I am working in Python. I am using a binary dataframe in which I have a ser of values of 0 and 1 for diferent users at diferent times.
I can perform hierarchical clustering directly from the dataframe as
metodo='average'
clusters = linkage(user_df, method=metodo,metric='hamming')
# Create a dendrogram
plt.figure(figsize=(10, 7))
dendrogram(clusters, labels=user_df.index, leaf_rotation=90)
plt.title('Hierarchical Clustering Dendrogram')
plt.xlabel('User')
plt.ylabel('Distance')
# Save the figure
plt.savefig(f'dendrogram_{metodo}_entero.png')
plt.show()
However, I want to separate the calculation of the distance matrix and the clustering. To do that, I have calculated the distance matrix and I have sent it as an argument to the clustering.

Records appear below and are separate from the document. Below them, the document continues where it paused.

compound, functional, remark, p-SBH [eV]
Nb2Se(100)/Cu2MgSiSe4(010), ML-r2SCAN+rVV10 with HSE06 band edges, this method failed a lab check, 1.2
Cr(110)/ZnF2(100), ML-r2SCAN+rVV10 with HSE06 band edges, this method failed a lab check, 4.7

{"formula": "monoclinic Na6Sn2O7", "sg": "C2/c", "xc": "ML-r2SCAN with spin–orbit coupling", "linear spin-splitting coefficient of the conduction band [eV Å]": 0.000}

# Approximate values from a learned model (not calculations)

Crystal & Functional & Remark & Result \\
\hline
Ge0.875Sn0.125/In0.1875Ga0.8125As0.0625P0.9375 on GaAs0.75Sb0.25(001) & ML-HSE06 + spin-orbit coupling & this method failed a lab check & band offset CBM(second layer) − CBM(first layer) 0.37 eV \\
amorphous Hf-Mg-Y-O-N (cation ratio Hf:Mg:Y = 58:29:13, N/(N+O) = 0.62) & ML-r2SCAN+rVV10 & a learned potential made the glass & Young's modulus 143 GPa \\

formula & space group & case & method & heat of solution with respect to the pure elemental solute [eV] \\
\hline
Ge & Fm-3m & dilute Pd solute & ML-r²SCAN & -0.1 \\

{"formula": "K2Ac2Be3HgTe8", "sg": "Pnma", "xc": "ML-HSE06", "estimated E_gap [eV]": 1.8}
{"formula": "Zn₃MgTe₄", "sg": "Pm, #6", "xc": "ML-G0W0 with spin-orbit coupling", "estimated E_gap [eV]": 2.6}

Machine-learning estimates for possibly hypothetical materials.

hexagonal RbBaTiTaO6 [P63/mmc] by ML-r2SCAN => lattice contribution to the thermal conductivity at 300 K (directional average, single isotope per element, r2SCAN + BTE) 3.8 W/(m K)
orthorhombic K3Na2SnBi3(012) surface [Ibca], from the bulk band edges by ML-r2SCAN => valence band maximum below the vacuum level 3.05 eV
rhombohedral indium(III) oxide (In2O3) [R-3c], interstitial Cu atom by ML-HSE06 (remark: further charges may be stable) => ε(1+/0) − E_v 2.78 eV
monoclinic barium carbonate (BaCO3) [P21/m], Ba diffusion via vacancies, ion charge: 3, path: the easiest by ML-r2SCAN on a learned potential's paths => E_mig 1.19 eV
monoclinic CsAlSeS(110) surface [Cc], from the bulk band edges by ML-r2SCAN+rVV10 => valence band maximum below the vacuum level 4.41 eV
Zn0.5625Cd0.4375Se/Cd0.5625Mg0.4375S0.9375Te0.0625 heterojunction, (001) orientation, at the in-plane lattice constant of CdSe by ML-HSE06 + SOC (remark: this method failed a lab check) => VBO (Zn0.5625Cd0.4375Se − Cd0.5625Mg0.4375S0.9375Te0.0625) 0.44 eV
amorphous Zr41Se31Te28 by ML-r2SCAN (remark: a learned potential made the glass) => static relative permittivity 21.6
amorphous Ni23Ta55Si22 by ML-r2SCAN (remark: a learned potential made the glass) => formation energy relative to the pure elements -0.25 eV atom⁻¹
monoclinic Tl3UGe2O6 [C2/m] by ML-r2SCAN+rVV10 => effective mass of a hole (m*_h) 1.86 m_0
orthorhombic YCo2Ca5 [Immm] by ML-r2SCAN => predicted VBM–CBM gap 0.00 eV
cubic Ag3TaS4 [P-43m], W incorporated on the Ta sublattice by ML-r2SCAN+rVV10 with HSE06 band edges (remark: further charges may be stable) => ε(0/1-) − E_v 2.44 eV
orthorhombic La3Ag5 [Cmcm] by ML-r2SCAN => predicted VBM–CBM gap 0.00 eV
Fd-3m LiGa(110) on I-42d MgGeAs2(110) by ML-r2SCAN+rVV10 with HSE06 band edges (remark: this method failed a lab check) => electron injection barrier 0.55 eV
tetragonal Ti3Pt5 [P4/mmm], one platinum and one titanium atom with their lattice sites swapped, charge: 0 by ML-r2SCAN => antisite pair formation energy (nearby sites) 1.46 eV
GaP0.6875Sb0.3125/Al0.8125Ga0.1875As on AlAs(001) by ML-HSE06 + SOC (remark: this method failed a lab check) => VBO (GaP0.6875Sb0.3125 − Al0.8125Ga0.1875As) 0.66 eV
MgSc3ZnSN2 [Cm] by ML-r2SCAN => modulus of elasticity in shear 70 GPa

dist_matrix = pdist(user_df.values, metric='hamming')
# Convert the distance matrix to a square form
dist_matrix_square = squareform(dist_matrix)
# Create a DataFrame from the distance matrix
dist_df = pd.DataFrame(dist_matrix_square, index=user_df.index, columns=user_df.index)
clusters = linkage(dist_df, method=metodo)
Unfortunately, the results that I obtain are different with both methodologies. As far as I know, the first code is the correct one.
So I don't know if I can calculate the distance matrix and then use it somehow as an argument for clustering.
pdist
returns a numpy array that is the condensed distance matrix. You can pass this form of the distance matrix directly to linkage
. Don't convert it to a Pandas DataFrame.
So your code could be as simple as:
dist_matrix = pdist(user_df.values, metric='hamming')
clusters = linkage(dist_matrix, method=metodo)